Indigenous leaders are calling for Victoria to make room on its packed public holiday calender to formally mark NAIDOC Week.
As 2022 NAIDOC Week draws to a close, the democratically elected First Peoples’ Assembly of Victoria has started a petition to create a NAIDOC Day public holiday.
“We have public holidays for horse races, invasions, footy games, wars and the birthday of foreign monarchs, but we don’t have a day to share and celebrate the history and culture of First Peoples,” the online petition reads.
Victoria has the equal most full public holidays of any Australian state or territory at 13, including for the Melbourne Cup and on the eve of the AFL grand final.
A NAIDOC Day public holiday would highlight the week’s importance and encourage the community to show their commitment to creating a better future together, assembly co-chair Marcus Stewart said.
“Imagine how deadly it would be to have a NAIDOC Day public holiday in future NAIDOC Weeks to truly mark its significance,” the Nira illim bulluk man said.

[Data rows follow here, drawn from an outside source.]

amorphous mixed oxide of indium, gallium and zinc in the atomic proportions 1:2:1, O atom (of those within 4 Å) whose 1s level changes most at an O vacancy (charge +2)
functional: LAK with a full core hole on r2SCAN geometries
remark: such values missed their lab check; a learned potential made the glass; some sites include a lasting rearrangement of the glass
centroid of the O K-edge absorption (over 528 to 548 eV, with 1 eV broadening, calibrated to ZnO's measured peak, highest of 16 sites): 538.96 eV
scatter (1σ) of the centroid of the O K-edge absorption (over 16 sites): 0.25 eV
shift of the onset of the O K-edge absorption (relative to the same atom without the defect, mean over 16 sites): -0.14 eV
shift of the onset of the O K-edge absorption (relative to the same atom without the defect, lowest of 16 sites): -0.89 eV
shift of the onset of the O K-edge absorption (relative to the same atom without the defect, highest of 16 sites): 0.51 eV
scatter (1σ) of the shift of the onset of the O K-edge absorption (over 16 sites): 0.37 eV

amorphous mixed oxide of indium, gallium and zinc in the atomic proportions 2:2:1, Ga atom (neighbours O at 1.85, 1.86, 1.86 and 1.90 Å; nearest metal In at 2.82 Å; 2.33 Å from the defect) at interstitial H (charge 0; as H on metal; nearest metals In at 2.3 Å, Ga at 2.3 Å, In at 2.4 Å, Ga at 2.4 Å and Ga at 2.9 Å)
functional: HSE06 on r2SCAN geometries
remark: a learned potential made the glass; this method's Ga and In couplings were 30 to 70% too small in two measured radicals; the isotropic part lacks core polarization; this form is never the stable one in HSE06
isotropic ⁶⁹Ga hyperfine coupling: -65.2 MHz
principal ⁶⁹Ga hyperfine value (smallest in size): -63.0 MHz
principal ⁶⁹Ga hyperfine value (middle in size): -65.8 MHz
principal ⁶⁹Ga hyperfine value (largest in size): -66.6 MHz

anation of [Fe(H2O)6]³⁺ by CN⁻ in aqueous medium to yield [Fe(CN)(H2O)5]²⁺ and H2O, ligand, in any protonation state: cyanide
functional: PBE0-D3(BJ)/SMD//B3LYP-D4 with no outer waters
remark: the same calculation in ωB97M-V/SMD missed its lab check; the method's mean absolute error on like measurements is 8.8 log units
log10 of the binding constant at 25 °C: 14.3

Ge(100)-(2×1) with coadsorbed OH and H (one pair per dimer, all OH along one edge of the dimer row), gain peak (mostly the symmetric C-H stretch of CH3 bonded to N) in the infrared difference spectrum (after less before, reacting groups only, field normal to the surface, 20 cm-1 line width) of the step O-H* + Hf(NMe2)4 → O-Hf(NMe2)3* + HNMe2, cell area 1.3 nm²
functional: r2SCAN+rVV10
remark: not checked against measurements; this method's intensities are noisy on Si and Ge, and weak ones by twofold or more; the product may have lower forms
infrared intensity gained (per cell, as that of one line of the same height): 130 km/mol

an isolated pair of neutral Nb and Te atoms, lowest electronic state found, relative to the separate atoms
functional: scalar-relativistic r2SCAN
remark: not checked against measurements
interaction energy (0.35 Å apart): 8358.5 eV
interaction energy (0.4 Å apart): 5733.7 eV
interaction energy (0.45 Å apart): 4110.0 eV
interaction energy (0.5 Å apart): 3055.0 eV
interaction energy (0.6 Å apart): 1763.6 eV
interaction energy (0.7 Å apart): 1028.2 eV

SiH3N(CH3)2 adsorbate on the Ni/Si-terminated NiSi(111) slab with a pre-existing Si adlayer of 2.6 atoms nm⁻², surface cell area 1.16 nm²
functional: optB88-vdW//rev-vdW-DF2
remark: the same calculation in rev-vdW-DF2 missed its lab check on clean surfaces
adsorption energy (negative if bound): -0.94 eV

(0001) face of beta-Si3N4 carrying 6.0 NH2 and 6.0 NH groups per square nanometer, etch step (*N)2(*NH)SiBr + HF(g) → (*N)2(*NH)SiF + HBr(g) (HF replacing Br), 1.50 nm² surface cell
functional: r2SCAN+rVV10
highest occupied level of the slab (after the step, with any gaseous product gone, relative to vacuum): -4.42 eV
lowest unoccupied level of the slab (after the step, with any gaseous product gone, relative to vacuum): -0.57 eV
change in the cell's outward dipole (after the step, with any gaseous product gone, from the surface before the step): 0.12 e Å

an isolated pair of neutral Li and Re atoms, lowest electronic state found, positive if the Re end is positive
functional: scalar-relativistic r2SCAN
dipole moment (0.4 Å apart): 1.03 D
dipole moment (0.45 Å apart): 1.20 D
dipole moment (0.5 Å apart): 1.43 D
dipole moment (0.6 Å apart): 1.79 D
dipole moment (0.7 Å apart): 1.89 D
dipole moment (0.8 Å apart): 1.86 D

AbA CaC-stacked van der Waals heterostructure of monolayer MoSSe (S-Mo-Se, S side down) on monolayer WSe2, registry given bottom first, anions in caps, strained to a shared lattice constant a
functional: RPA@PBEsol on r2SCAN+rVV10 geometries
remark: not checked against measurements; sensitive to the layer spacing, which this method didn't relax
energy relative to AbA BcB stacking: 12.22 meV per unit cell

freestanding HfO2 membrane with (110) faces and 6 cation layers, derived from the tetragonal P42/nmc polymorph, hkl in the 3.6 × 3.6 × 5.2 Å cell setting, NH-for-O substitution at 1 per 26 Å² on each face
functional: one-shot HSE06 on r2SCAN+rVV10 orbitals and geometries
remark: not checked against measurements; the film left that phase as it relaxed, and what it became depends on the search; the bare film was held to its symmetry
energy change from the bare film (per O replaced by NH, taking up NH3 and giving off H2O, negative if favorable): 0.015 eV

bare (100) face of TiN, diethyl sulfide adsorbed, 1.16 nm² supercell
functional: RPBE//r2SCAN+rVV10
remark: not checked against measurements
molecular adsorption energy (negative if bound): 0.05 eV

cubic Ir (No. 225), interstitial O atom (O_i)
functional: RPBE
remark: not checked against measurements
formation energy relative to that of O's most stable site: 0.51 eV

BCl3 adsorption on NH2- and H-covered Si(100)-2×1, one NH2 and one H per dimer, all NH2 on the same side of the row, molecular adsorption, coverage 0.85 nm⁻²
functional: RPBE-D3//r2SCAN+rVV10
remark: not checked against measurements
adsorption energy (negative if bound): -1.30 eV

surface reaction AlClI3_ads → AlI3_ads + Cl_ads on CoAl(110), Al/Co termination
functional: harmonic transition-state theory on RPBE//rev-vdW-DF2
remark: an adsorbate has partly split; a lower path, on which other bonds change too, may exist; the saddle is mainly another motion than the bond's breaking
log10 of the backward rate constant in s⁻¹ (300 °C, per site at unit coverages): 0.4

atomic C on the Si-terminated tetragonal WSi2(112) surface, 1.2 × 10¹⁴ C atoms/cm², lowest-energy position
functional: rev-vdW-DF2
remark: this method missed its lab check on pure metals
adsorption energy (C taken from gaseous CH4 minus 2 H2, negative if exothermic): 2.13 eV

polar orthorhombic (Pca21) HfO2 with Lu on 12.5% of the cation sites and Ta on 12.5% of the cation sites, stress-free, one quasi-random Hf24Lu4Ta4O64 cell, single domain, axis 1 the long one and 3 along the polarization as counted from fluorite
functional: r2SCAN+rVV10
remark: not checked against measurements
elastic constant C11: 384 GPa
elastic constant C22: 403 GPa
elastic constant C33: 388 GPa
elastic constant C23: 130 GPa
elastic constant C13: 113 GPa
elastic constant C12: 149 GPa

*WO2I2 → *WOI2 + *O over W(110)
functional: rev-vdW-DF2
remark: this method puts whole depositions too far uphill
reaction energy (each species adsorbed separately): -0.36 eV

gas-phase dissociative ionization e⁻ + NsBu2 → CH3CH2CHNCH(CH3)CH2CH3⁺ + CH3 + 2 e⁻, parent molecule: di-sec-butylaminyl radical
functional: CCSD(T)//ωB97X-D3(BJ)
remark: not checked against measurements
thermochemical threshold energy at 0 K: 9.24 eV

monolayer of MoS2, one impact of a neutral 5 eV H atom, incident along the normal, aimed at a point 0.1 Å from the highest Mo atom, on a line that passes 1.77 Å from S at the top and 1.80 Å from S at the top, slab at 0 K, at the moment of the greatest force on the projectile
functional: r2SCAN meta-GGA
remark: not checked against measurements; one trajectory, not a mean
potential energy (relative to the slab at rest and the projectile far away): 4.93 eV

hexagonal AuGeY (No. 186), relaxed using the r2SCAN functional
functional: LAK
ballistic conductance per area (across the (0001) plane): 0.0312 ×10¹⁵ S/m²
ballistic conductance per area (across the (10-10) plane): 0.0581 ×10¹⁵ S/m²
ballistic conductance per area (across the (11-20) plane): 0.0585 ×10¹⁵ S/m²
ballistic conductance per area (across the (10-11) plane): 0.0536 ×10¹⁵ S/m²

amorphous SiO2 with 4.1 Si-CH3 groups/nm², reaction HfCp(NMe2)3 → Hf(C5H5)(NMe2)2* + NMe2* (opening one of the surface's Si-O bonds; HfCp(NMe2)3 = (cyclopentadienyl)tris(dimethylamido)hafnium), 1.45 nm² supercell
functional: rev-vdW-DF2//r2SCAN+rVV10
remark: r2SCAN+rVV10 missed its lab check on barriers; an unconfirmed saddle; may include the release of crowding strain; one patch of a glass that a learned potential made; the slab may have a lower form
activation barrier (from the adsorbed state): 1.15 eV
transition-state energy (relative to the separated reactants): 0.45 eV

perovskite-structured SrTiO3, coherently strained (001) film, biaxial ε_∥ = -2%, I4cm symmetry, referred to pseudocubic axes with b ≥ a
functional: PBEsol on r2SCAN+rVV10 geometries
remark: not checked against measurements
mean Born effective charge of O along a: -3.24 e
mean Born effective charge of O along b: -3.24 e
mean Born effective charge of O along c: -2.93 e

hexagonal GaN, defect pair of a missing Ga atom and an interstitial F atom (v_Ga–F_i), charge +1, spin 3/2, about C3v symmetry, nucleus: Ga with 4 N at 1.94 to 1.98 Å, 4.94 Å from the atom with the most spin
functional: PBEsol on HSE06 geometries
remark: a state with opposed spins is lower; the ground state is unsure
quadrupole coupling eQVzz/h of ⁶⁹Ga: 9.15 MHz
net spin on the atom (in its Voronoi cell): 0.001 electrons

hexagonal Ti (No. 194), Co at a substitutional site (Co_Ti)
functional: optB86b-vdW on r2SCAN geometries
remark: not checked against measurements
solution energy (against bulk Co): 0.23 eV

“New Zealand celebrates the anniversary of the signing of the Waitangi Treaty with a public holiday. It’s time that Victoria had an official day that celebrates First Peoples too.”
NAIDOC Week’s origins can be traced to the emergence of Aboriginal groups in the 1920s that sought to raise awareness of the status and treatment of Aboriginal and Torres Strait Islander Australians.
“Rather than a public holiday that rubs salt into our community’s wounds, a NAIDOC Day public holiday would be inclusive, and would be an opportunity to educate everyone about our history and our culture,” fellow assembly co-chair Aunty Geraldine Atkinson said.
Thousands marched through central Melbourne on Friday as part of NAIDOC Week festivities, as the state forges ahead with its truth and treaty process.